> _WHAT IS BEING ASKED_
List every distinct variable that is written with a dollar sign in the text on signal handlers and chain jobs, giving each name once, without the dollar sign or braces, in order of first appearance.

> _SELECTED PASSAGE_
──────

Example: How to use a shell signal handler to stage out data
#!/bin/bash

# signal handler: catch SIGTERM, save scratch data
trap "sleep 5 ; cd $TMPDIR ; tar cf - * | tar xf - -C ${WOODYHOME}/$PBS_JOBID ; exit" 15

# make job data save directory
mkdir ${WOODYHOME}/$PBS_JOBID

cd $PBS_O_WORKDIR

# assuming a.out stores temp data in $TMPDIR
mpirun ./a.out

The sleep command at the start of the signal handler gives your application some time to shut down before the data is saved. Please note that it is required to use a Bourne or Korn shell variant for catching the TERM signal since csh has only limited facilities for signal handling.

Chain Jobs

For some calculations, it is beneficial to automatically submit a subsequent job after the current run has finished. This can be achieved by including the submit command in your job script. However, it has to be considered that the job will always resubmit itself, even if something goes wrong during run time, e.g. missing input files. This can lead to jobs running wild until they are manually aborted. To prevent this from happening, the job should only be resubmitted if it has run for a sufficiently long time. The following approach can be used:

Example: resubmitting job script for chain jobs
#!/bin/bash

if [ "$SECONDS" -gt "7000" ]; then
cd ${PBS_O_WORKDIR}
qsub job_script
fi

The bash environment variable $SECONDS contains the run time of the shell in seconds. Please note that it is not defined for csh.

──────

> _SUPPLIED RECORDS_
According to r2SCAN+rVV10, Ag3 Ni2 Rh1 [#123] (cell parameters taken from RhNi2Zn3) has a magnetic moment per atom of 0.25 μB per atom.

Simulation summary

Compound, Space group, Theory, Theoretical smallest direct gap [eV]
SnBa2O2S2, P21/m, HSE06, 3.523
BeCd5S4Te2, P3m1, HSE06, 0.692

──────

> _EXERCISE ANSWER_
TMPDIR, WOODYHOME, PBS_JOBID, PBS_O_WORKDIR, SECONDS